By Shachi Chaturvedi
Cast: R. Madhavan (Yathaarth Sinha), Khushali Kumar (Sanchi Sinha), Aparshakti Khurana (Haq Gul), Darshan Kumar (Inspector Malik)
Director: Kookie Gulati
Runtime: 2 h 2 m
When a delusional housewife with a personality disorder is kidnapped by a terrorist on the loose and a husband accused of cheating on his wife, they have their own versions of reality. How do we know who’s telling the truth? Dhokha Round D Corner is a tale of lies and harsh truths.
The film begins with the establishment of a basic storyline in which a couple who are fond of each other begins to argue and find themselves in a situation where the wife has her own version of the story and the husband has his own version of the truth. After establishing the backstory, the film takes a turn in which a terrorist kidnaps Sanchi (the wife) and demands a lot of things in exchange for her release.
The film has too many perspectives, which makes it quite chaotic. The film is nothing but a longer version of a CID episode.
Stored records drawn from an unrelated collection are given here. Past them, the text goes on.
First-principles data

At the ωB97M-V/C-PCM//B3LYP-D4 level, the aqueous cleavage of the Si-O bond of Si(CH3)3-OSiH3 (a cluster model of a low-k organosilicate) by water (helped by H2PO4⁻) (3 further explicit waters, etchant at 1 mol/L, direct path with no adduct) (remark: this method missed its lab check) shows a Gibbs free energy of the reactant complex relative to the separated reactants at 25 °C of 27.3 kJ mol⁻¹, a G(TS) − G(separated reactants) at 25 °C for forming Si-O, breaking Si-O and transferring 4 H of 151.2 kJ mol⁻¹ and a free energy of the product complex with respect to the isolated reactants at 25 °C of 34.6 kJ mol⁻¹.
According to r2SCAN-D4/SMD//B3LYP-D4, zinc–oxygen bond breaking in Zn(OH)(H2O)2–OGa(OH)2(H2O) on reaction with H3PO4 in water (cluster model of an oxide of indium, gallium, zinc or tin, for example IGZO or ITO) (3 further explicit waters, etchant at 1 mol/L, a path on which the metal first binds the new group) (remark: this method missed its lab check; includes the metal's uptake of water; the metal may hold too few waters; forms with a further bridge, which can be much lower, were left out) has a Gibbs free energy of the reactant complex relative to the separated reactants at 25 °C of -54.5 kJ mol⁻¹, a G(TS1) − G(separated reactants) for Zn–O formation at 25 °C of -38.7 kJ mol⁻¹, an intermediate free energy referenced to the free reactants (bond not yet broken, entering group other than water bonded to the metal, 25 °C) of -69.3 kJ mol⁻¹, a Gibbs energy at 25 °C of the second transition state, where the zinc–oxygen bond breaks, referenced to infinitely separated reactants of -54.4 kJ mol⁻¹ and a free energy of the product complex with respect to the isolated reactants at 25 °C of -58.0 kJ mol⁻¹.
According to ωB97M-V/SMD//B3LYP-D4, the cleavage of the B–O bond in the borosilicate glass model cluster B(OH)2-OSi(OH)3 by aqueous HF (3 further explicit waters, etchant at 1 mol/L, associative path) (remark: this method missed its lab check) has a Gibbs free energy of the reactant complex relative to the separated reactants at 25 °C of 15.6 kJ mol⁻¹, a Gibbs free energy of the first transition state (B-F bond formation and H transfer) relative to the separated reactants at 25 °C of 50.6 kJ mol⁻¹, a G(first intermediate, adduct) − G(separated reactants) at 25 °C of 22.0 kJ mol⁻¹, a Gibbs free energy of the second intermediate (adduct) relative to the separated reactants at 25 °C of 32.5 kJ mol⁻¹, a free energy of the third transition state (B-O bond breaking) with respect to the isolated reactants at 25 °C of 38.4 kJ mol⁻¹ and a free energy of the product complex with respect to the isolated reactants at 25 °C of 13.1 kJ mol⁻¹.
At the PBE0-D3(BJ)/SMD//B3LYP-D4 level, the aqueous cleavage of the Si-O bond of Si(OH)2-O in the ring Si(OH)2O(Si(OH)2O)3 (a cluster model of SiO2) by water (3 further explicit waters, in pure water, associative path) (remark: this method missed its lab check) shows a Gibbs free energy of the reactant complex relative to the separated reactants at 25 °C of -16.6 kJ mol⁻¹, a G(TS1) − G(separated reactants) for Si–O formation at 25 °C of 42.4 kJ mol⁻¹, a G(first intermediate, adduct) − G(separated reactants) at 25 °C of 36.3 kJ mol⁻¹, a Gibbs free energy of the second intermediate (adduct) relative to the separated reactants at 25 °C of 63.8 kJ mol⁻¹, a Gibbs energy ΔG of transition state 3 (hydrogen transfer step) with respect to infinitely separated reactants at 25 °C of 70.3 kJ mol⁻¹ and a Gibbs energy ΔG at 25 °C of the third intermediate (an adduct) referenced to infinitely separated reactants of 64.5 kJ mol⁻¹.
At the ωB97M-V/SMD//B3LYP-D4 level, water attack on cluster-modeled SiO2 (Si(OSiH3)2(OCH3)-OSiH3) with Si-O bond rupture in aqueous solution (3 further explicit waters, in pure water, associative path) (remark: this method missed its lab check) shows a Gibbs free energy of the reactant complex relative to the separated reactants at 25 °C of 20.0 kJ mol⁻¹, a G(TS1) − G(separated reactants) for Si–O formation at 25 °C of 59.0 kJ mol⁻¹, a G(first intermediate, adduct) − G(separated reactants) at 25 °C of 56.0 kJ mol⁻¹, a Gibbs free energy of the second intermediate (adduct) relative to the separated reactants at 25 °C of 84.3 kJ mol⁻¹, a Gibbs energy ΔG at 25 °C of the third intermediate (an adduct) referenced to infinitely separated reactants of 72.1 kJ mol⁻¹ and a Gibbs free energy of the fourth intermediate (adduct) relative to the separated reactants at 25 °C of 72.3 kJ mol⁻¹.
At the ωB97M-V/SMD//B3LYP-D4 level, the aqueous cleavage of the Si-Sb bond of SiH2(OH)-SbH2 (a cluster model of antimony-doped silicon) by HF2⁻ (3 further explicit waters, etchant at 1 mol/L, associative path) (remark: this method missed its lab check) shows a Gibbs free energy of the reactant complex relative to the separated reactants at 25 °C of 16.2 kJ mol⁻¹, a G(first intermediate, adduct) − G(separated reactants) at 25 °C of 31.9 kJ mol⁻¹, a relative Gibbs energy ΔG of INT2 (bond cleaved, incoming group bound to the central atom, 25 °C, separated reactants as zero) of 12.9 kJ mol⁻¹, a Gibbs energy ΔG of transition state 3 (hydrogen transfer step) with respect to infinitely separated reactants at 25 °C of 29.2 kJ mol⁻¹ and a free energy of the product complex with respect to the isolated reactants at 25 °C of -81.6 kJ mol⁻¹.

Technically, this film is deficient in every way, and it is a shoddy production. There are no editing issues because editing this script will require major rewriting. The filmmaker attempted to inject some humour by creating characters who seem to be like Arnab Goswami, who imitates the famous “drug-doo” meme with different dialogue, and the nation wants to know the dialogue.
The film also attempts to raise awareness about the negative aspects of journalism but fails miserably.
The presence of Aparshakti is the only positive aspect. He is the only redeeming feature of the film. He plays the terrorist’s character amazingly and has worked hard to master the Kashmiri dialect. He is the reason audiences are able to keep their sanity.
It was a surprise, and not a good one, to see R Madhavan playing a character like Yathaarth, and it was difficult to believe that Madhavan had performed poorly, to an extent that you try to deny that it is the same Madhavan who gave us Rocketry.
Darshan, on the other hand, did two things: he doesn’t act and he overacts. Which again comes as a slap on the face, as one can not expect Darshan to perform this badly. It was truly incredible to take in how Kookie squandered an amazing cast to such an extent that it was almost unbearable to watch.
Bhushan Kumar appears to have decided to use the T-series to launch the family’s women. Khushalii Kumar’s role is so poorly written and sexualized that it makes no sense.
When it comes to the film’s music, Jubin Nautial’s song at the beginning feels like T-series’ adopted baby isn’t ready to give blockbusters. The film contains a lot of abusive language, giving the impression that the filmmakers forgot to run it by the censor board.
The film has no story and is a complete waste of time, not to mention that Aparshakti was the only redeeming feature.